I have a real-world problem, I am trying to get a handle on the best approach to use to determine correlations between multiple variables.
An analogy to the problem might be:
- the average January temperature is calculated for say 50 different cities, forming the first row of a matrix
- there will be correlations to different extents between the temperatures of these cities: some might be in a similar geographical location (strong positive correlation), or the same hemisphere (weak positive correlation), a different hemisphere (weak negative correlation) etc. No assumption is made about the extent or nature of these correlations, however
- The temperatures for Febrary to December are recorded in successive rows of the matrix
- The result is a 50x12 matrix, city temperatures in rows, months in columns
Here is what I want to do: without taking into physical location at all, classify the cities into several 'bins', according to how strongly their temperatures are correlated with the rest of the entire dataset.
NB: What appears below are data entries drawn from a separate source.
crystal	space group	system	method	remark	result
Ni₄Ti₃Sb₄	P4₂/mmc	-	ML-HSE	-	predicted band gap Eg 0.41 eV
Zr(0001) deposited on ZnO(101̄0) (wurtzite structure)	-	-	ML-r2SCAN+rVV10 with HSE06 band edges	-	electron barrier height -0.25 eV
film of cubic SrF₂(111) on hexagonal InN(101̄0)	-	-	ML-r2SCAN+rVV10	this method failed a lab check	work of separation 0.76 J/m²
RuMgLa₂	Cmcm	(101) face	ML-r²SCAN	-	vacuum work function 2.88 eV
CaZrO3	P-1	Zr vacancy	ML-r2SCAN with HSE06 band edges	further charges may be stable	charge-state transition level (+/0) referenced to the VBM 1.25 eV
ZnAu₂Ca₂	Immm	(112) face	ML-r²SCAN	-	vacuum work function 3.18 eV
NiPbP₂O₇	P1̄	-	ML-r2SCAN+U	without LO-TO splitting	highest phonon wavenumber at q = 0 (without LO–TO splitting) 1185 cm-1
non-crystalline Ta₀.₆₂Hf₀.₂₁Al₀.₁₇O₂.₂₂₅	-	-	ML-r2SCAN with HSE06's shift	a learned potential made the glass; this method failed a lab check	predicted Tauc-plot optical bandgap 4.81 eV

Properties predicted by machine learning for real and hypothetical materials (not simulated directly).

When orthorhombic Ga₂GeMgN₄ (Cmc2₁) is calculated with ML-r2SCAN+rVV10, the estimated energy gap is 2.48 eV.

For example, if 40 cities are located in India and Pakistan, 9 are drawn from USA and Canada, and one is from an island in the pacific ocean, one would expect the 40 Indian cities to show strong average correlation with the 50 cities (bin 1), 9 North American would show mild average correlation with the sample of 50 cities (bin 2), and the island city would show very weak correlation with the overall dataset.
Principal components analysis identifies the eigenvectors and eigenvalues that describe the source of the variation in the sample. But when it comes to classification, as I want to do, I don't think that it's quite the right technique.
If anyone can steer me in the right direction, I would be most appreciative.